Crawfishing,
From Craw to Tail

Do you just love, love, love crawfish? How would you like to earn a living raising and catching this Cajun delicacy?

First, buy the Farm - Buy or lease very flat land in a southern state (you'll do most of your work in January through May - try west Louisiana or east Texas). Make sure it's near a bayou or other source of water. You'll need plenty of water, so get rights to take it.

Make the Pond - Get out the bulldozer and build a levee around the property which you want to flood. Don't forget permits. Buy a water pump and fill your pond with twelve to sixteen inches of water.

Liven it Up - Stock the pond with crawfish. You can buy these at the end of the season (early summer) for about ten cents a pound, according to Boudreaux. You may want to grow rice in the pond, for crawfish food. Stock both genders, and wait. Enjoy the wait - you'll start busting your butt in January.

Tough it Out - Your first, and maybe second season will suck so bad, that, on a daily basis, you'll regret you ever got into this. You'll have problems inherent with introducing this new element into the local ecosystem. You'll have problems getting water, keeping water, keeping the water clean, keeping things out of the water...

Your biggest problem will be the party scene you've created; the wildlife will crash the place like it's a frat house on keg night. Look out for water moccasins and other snakes, turtles, nutria rats, and a variety of critters that are higher on the food chain than your critters. You'll have problems with birds charging your pond and swooping off with your profits. You'll even have humans with big hands and wet feet. Bookie has cockleberry plants in two ponds, to keep the birds away. Heavy gates and Lester, a duck hunter with a shotgun, keep the people away.

And all that is only if your crawfish do "take." That is, if they adapt to the water in your pond and they reproduce and grow. If they do, then you're ready to work.

Set the Trap - Just because it's your pond and you built it, and those crustaceans in there are yours, doesn't mean they'll listen to you and come when you call them - you've got to catch them.
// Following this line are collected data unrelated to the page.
Computed values

Crystal, Space group, Case, Functional, Remark, Substitution energy E_sub [eV]
monoclinic tantalum tetratelluride, C2/c, "Mn substitutional on Ta, 1 in 6", MS-PBEl, doubtful: it includes the strain energy of another functional's geometry, 1.05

Simulation summary

Calculations on HCHO adsorbed on Si/Ti-terminated C54-TiSi2(131) (axes a < b < c) with detailed balance with unit sticking on RPBE//rev-vdW-DF2 (remark: the same calculation in rev-vdW-DF2 missed its lab check on binding energies) yield a log10 of the thermal desorption rate constant k_des in s⁻¹ at 200 °C of 0.5, a log10 of the thermal desorption rate constant k_des in s⁻¹ at 300 °C of 3.4 and a log10 of the thermal desorption rate constant k_des in s⁻¹ at 400 °C of 5.4.
Calculations on the gas-phase dissociative ionization e⁻ + SeMe(SH) → Se(SH) + CH3⁺ + 2 e⁻ with CCSD(T)//ωB97X-D3(BJ) (remark: not checked against measurements) yield a minimum energy thermochemically required for the reaction at 0 K of 12.19 eV.
With harmonic transition-state theory on RPBE//rev-vdW-DF2, we obtain for SiHCH3(a) → SiCH3(a) + H(a) on the Mo(110) facet (remark: the saddle is mainly another motion than the bond's breaking) a log10 k_fwd (s⁻¹) at 200 °C of 9.9, a log10 k_fwd (s⁻¹) at 300 °C of 10.4, a log10 k_fwd (s⁻¹) at 400 °C of 10.7 and a log10 of the backward rate constant in site⁻¹ s⁻¹ at 300 °C and unit coverages of 7.2.
With ωB97X-D3(BJ), we obtain for the transition state of the gas-phase reaction CoCp(CO) + Si(OH)2(OSiH3)2 → CoH(OSi(OH)(OSiH3)2)Cp(CO) (triplet path; second reactant: a molecular model of a geminal silanol; surface modeled: silica) a r(H–O) for the bond being broken of 1.63 Å, an order of the breaking hydrogen-oxygen bond from Mayer analysis of 0.12, a d(Co–H) of the forming bond of 1.46 Å, a Mayer bond order of the forming Co-H bond of 0.67, a d(Co–O) of the forming bond of 2.02 Å and a Mayer bond order of the forming Co-O bond of 0.49.
With rev-vdW-DF2//r2SCAN+rVV10, we obtain for the reaction O-H* + HfCp2Me2 → O-Hf(C5H5)2Me* + CH4 (HfCp2Me2 = bis(cyclopentadienyl)dimethylhafnium) on non-crystalline HfO2 with 6.7 surface OH groups per square nanometer (simulation cell cross-section 1.19 nm²) (remark: not checked against measurements; one patch of a glass that a learned potential made) an energy of the adsorbed products relative to the separated reactants of -2.49 eV, a ΔEr for non-interacting reactants going to non-interacting products of -2.22 eV and a gaseous product desorption energy of 0.26 eV.
Calculations on orthorhombic dinickel silicide with GGA-PBEsol (remark: not checked against measurements) yield a ballistic-limit conductance per cross-sectional area, current crossing the (111) plane of 0.677 ×10¹⁵ S/m² and an orientation-averaged ballistic conductance per unit area of 0.664 ×10¹⁵ S/m².
Calculations on Ca-doped BaZrO3 perovskite (6 Ca replacing Ba per 8 f.u.) (1 SQS cell, unstressed, sp. gr. P42mc, apc ≤ bpc ≤ cpc, monodomain, 0 K, const. strain) with r2SCAN+rVV10 with PBEsol's Born charges and ε∞ (remark: not checked against measurements; the perovskite cell's tilts and polarity may come from its cation order; the cell is polar, so this may be a frozen ferroelectric's response) yield a relative permittivity εr in the c direction from the D–E chord between ±1 MV/cm of 56.3, a field-induced polarization at 1 MV/cm along the c axis of 4.90 μC/cm2 and a c-axis energy storage density (ESD) at 1 MV/cm of 2.44 J/cm³.
Calculations on O on an outer site of N in free-standing monolayer MoSi2N4 with r2SCAN+rVV10 (remark: a shallow level, mostly set by the cell's size; depends on the cell's size; such values missed their lab check) yield a (1+/0) charge transition level above the VBM of 1.56 eV, a donor ionization energy (1+/0) of 0.35 eV and a (+1/0) charge transition level relative to the vacuum level of -3.92 eV.
With r²SCAN, we obtain for the F_{As} defect in zinc-blende aluminium arsenide (q = +2, with off-site relaxation of the fluorine atom) a minimum principal value of the onsite force-constant tensor Φii of the fluorine atom of 2.9 eV/Å², a middle eigenvalue of the on-site force-constant matrix of F of 3.7 eV/Å² and a F self-force constant along the stiffest principal axis of 6.5 eV/Å².
Calculations on the reaction O-MoOCl3* + H2O → O-MoOCl2(OH)* + HCl (co-reactant's ligand exchange; following O-H* + MoOCl4 → O-MoOCl3* + HCl; the grafted Mo is bonded to one O of the surface) on α-cristobalite SiO2(101) with 4.9 single silanols per nm² (1.63 nm² cell) with transition-state theory on ωB97M-V//r2SCAN+rVV10 with a CCSD(T) cluster correction (remark: r2SCAN+rVV10 missed its lab check on barriers; the products lie above the transition state) yield a base-10 logarithm of the rate constant (s⁻¹) at 300 °C, with the adsorbed state as the initial state of 6.0 and a base-10 logarithm of the rate constant (s⁻¹) at 400 °C, with the adsorbed state as the initial state of 6.9.
With DD-PBE0 on HSE06 geometries, we obtain for the Au_{Si}-B_{Si} associate in diamond cubic elemental silicon (charge 0, spin 1, about C1 symmetry, nucleus: Si with 4 Si at 2.35 to 2.39 Å, 3.6 Å from the atom with the most spin, mean of 2 alike) (remark: the ground state is unsure; the isotropic part lacks core polarization) a ²⁹Si Fermi contact term of -19.4 MHz and an anisotropic HF interaction constant b for ²⁹Si (defined by A∥ = a + 2b) of -3.20 MHz.
Calculations on the Σ5 (210)[001] symmetric tilt GB in CsCl-type NiAl with Si on Ni sites (1.36 solute atoms/nm²) with r²SCAN yield a smallest distance between an silicon atom and any nickel atom of 2.27 Å, a smallest distance between an silicon atom and any aluminum atom of 2.51 Å, a net atomic charge of the Si solute from Bader analysis of -0.96 e and an expansion normal to the boundary relative to the clean boundary of 0.04 Å.
Calculations on Ru(PhEt)(chd) adsorbed on Ru(10-15) (PhEt: ethylbenzene, chd: 1,3-cyclohexadiene) with detailed balance with unit sticking on rev-vdW-DF2 (remark: this method missed its lab check on binding energies; a bond is so stretched that an adsorbate may be little more than its pieces; some starts fell apart, so it may be short-lived) yield a log10 of the thermal desorption rate constant k_des in s⁻¹ at 200 °C of -40.7, a log10 of the thermal desorption rate constant k_des in s⁻¹ at 300 °C of -30.3 and a log10 of the thermal desorption rate constant k_des in s⁻¹ at 400 °C of -23.0.
Calculations on a Ti atom (bonded to 4 N, and to Co of the surface) of intact adsorbed Ti(NMe2)4 on bare CoSi2(111), ending in a Si-Co-Si trilayer (coverage 0.91 per nm²) with PBEsol ΔSCF on r2SCAN+rVV10 geometries (remark: not checked against measurements; less sure for a transition metal in a compound) yield a core-level Ti 2p3/2 binding-energy shift (relative to Ti bonded to 4 N in gaseous Ti(NMe2)4, after adding the adsorbate-free surface's work function) of 0.07 eV.
With r2SCAN+rVV10, we obtain for iPrOH adsorbed on β-Si3N4(0001) with 6.0 F and 6.0 NH per nm² (coverage 0.67 per nm², intact) a Bader charge on the adsorbate (net, positive for electron loss) of 0.03 e and an adsorbate-induced shift of the vacuum level of -0.33 eV.
Calculations on gaseous Mo(iPr)Cl5 (name: pentachloro(isopropyl)molybdenum) with ωB97X-D3(BJ) yield a distance from central Mo to ligand C of 2.243 Å, a smallest molybdenum–chlorine internuclear separation (central atom to ligand) of 2.246 Å, a maximum Mo–Cl distance (central atom to ligand) of 2.358 Å, a smallest angle subtended at molybdenum by its carbon and chlorine neighbours of 73 degrees, a largest C–Mo–Cl bond angle of 151 degrees and a smallest angle between two Mo–Cl bonds at the same Mo atom of 79 degrees.
Calculations on an O atom (bonded to 2 In and 2 Ga; 3.16 Å from the defect) at an O vacancy (charge +2; the missing O was bonded to 2 In, 1 Ga and 1 Zn; nearest metals In at 2.1 Å, Zn at 2.4 Å, Ga at 2.4 Å, In at 2.7 Å and In at 3.5 Å) in amorphous In-Ga-Zn-O (In:Ga:Zn = 2:1:1) with HSE06 on r2SCAN geometries (remark: such values missed their lab check; a learned potential made the glass; the structure isn't a minimum in HSE06) yield a C_Q (e²qQ/h) of ¹⁷O of 2.87 MHz.
Calculations on aqueous [Ce(NH3)(OH)(H2O)7]³⁺ (capped square antiprismatic, singlet) with B3LYP-D4/C-PCM with no outer waters yield a r(Ce–NH₃) of 2.548 Å, a Ce–O distance to the hydroxido ligand of 2.058 Å, a shortest Ce–OH2 bond length of 2.500 Å and a longest Ce–OH2 bond length of 2.586 Å.
Calculations on Al3Ni2 (0001) (P-3m1, No. 164) (D513 structure, 19.4 Å slab, relaxed in the 1×1 cell, cut between atomic planes 1.44 Å apart, with Al outermost on both sides, for the outermost Al atom) with r²SCAN yield an outward relaxation relative to the bulk-terminated position of -0.06 Å, a lateral atomic relaxation from the bulk-truncated position of 0.00 Å, a partial charge from Bader analysis of 1.30 e and a closest Al-Ni contact of 2.39 Å.
With CCSD(T)//ωB97X-D3(BJ), we obtain for the capture of a free electron by vapor-phase MoBr2(CO) with dissociation to MoBr2⁻ + CO (remark: not checked against measurements) a minimum energy thermochemically required for the reaction at 0 K of -1.65 eV.
With HSE06 on r2SCAN geometries, we obtain for Al-substituted SiGe (F-43m, 3.12% Al occupancy on the Si site, 7.3×10²⁰ cm⁻³) (ordered alloy, neutral dopants in a periodic supercell, undoped r2SCAN lattice parameters, without SOC) (remark: this method missed its lab check) a hole optical effective mass of 0.325 m_e and an unscreened Drude plasma energy of 1.76 eV.
Calculations on an O atom (bonded to 2 In and 1 Ga; 2.69 Å from the defect) at an O vacancy (charge 0; the missing O was bonded to 1 In and 2 Ga; nearest metals Ga at 1.5 Å, In at 1.7 Å, Ga at 2.5 Å, Zn at 3.3 Å and In at 3.4 Å) in low-density amorphous structure of InGaZnO4 at 5.53 grams per cubic centimetre with HSE06 on r2SCAN geometries (remark: such values missed their lab check; a learned potential made the glass) yield a C_Q (e²qQ/h) of ¹⁷O of 5.30 MHz.
Calculations on polar orthorhombic (Pca21) HfO2 with Tb on 12.5% of the cation sites and compensating vacancies on 3.12% of the O sites (stress-free, one quasi-random Hf28Tb4O62 cell) with LDA (remark: not checked against measurements) yield a Hill-averaged bulk modulus of 222 GPa and a shear modulus G (VRH) of 93 GPa.
With DD-PBE0 on r2SCAN geometries, we obtain for an extra Ba atom in organosilicate glass (SiCOH) with CH2 as a quarter of its bridges (averaged over the lowest-energy site in each cell) (remark: not checked against measurements; the glass is a bond-switching model) a (2+/0) charge transition level above the VBM of 5.35 eV.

Bookie has three forty-acre ponds (as Boudreaux so specifically puts it; "We have three ponds; this one is forty acres, and that one is forty acres, and the other one is forty acres.") If your pond is the size of any of these three, you'll want about 3,000 traps in it.

Your traps are bell-shaped cages of wire mesh, about two feet tall, with three inlets near the bottoms, and openings at the tops formed by pieces of five-inch PVC pipe. Drive metal rods into your pond bottom, so they poke up a few inches out of the water, to set the traps on.

You'll need to bait the traps, with crawfish bait, of course. It smells like peanut butter, and is cylinder shaped, like a tube of very hard cookie dough. Get several fifty-pound bags and cut the bait into small pieces.

Power Up - Unless you want to slog through the mud for months, crushing crawfish and dodging snakes, you'll want a boat with a motor. Any twelve-foot john boat will do, but, since your water is only about a foot deep, your outboard motor will act more like a rototiller. You'll need a "go-devil," a large lawnmower engine, mounted sideways on a universal pivot, with a five-foot long shaft attached to a propeller. You swing this devil around like a big broom, waving it in the water to basically push the stern of your boat, which is where you're facing, because this thing is so awkward, and the first few times you try this, you'll probably fall out of the stupid boat, but you'll get the hang of it.

Work Your Tail Off - Ready? OK, It's January, and you are a crawfisherman. Quit your day job, because, for the next five months, seven days a week, you will live on this pond.

Each day, you and somebody with a strong back, whom you enticed with an unreasonable hourly wage and the promise of facefuls of crawfish, will climb into the boat and will harvest your crop. One of you will steer the devil while the other will stand in the bow and grab each trap as you pull past it. You will dump the catch on a table, toss the undersized ones back and sweep the keepers in a bag. You will then bait the trap and set it back on the rod. This you will do thousands of times each day, for five months, until you positively hate, hate, hate crawfish.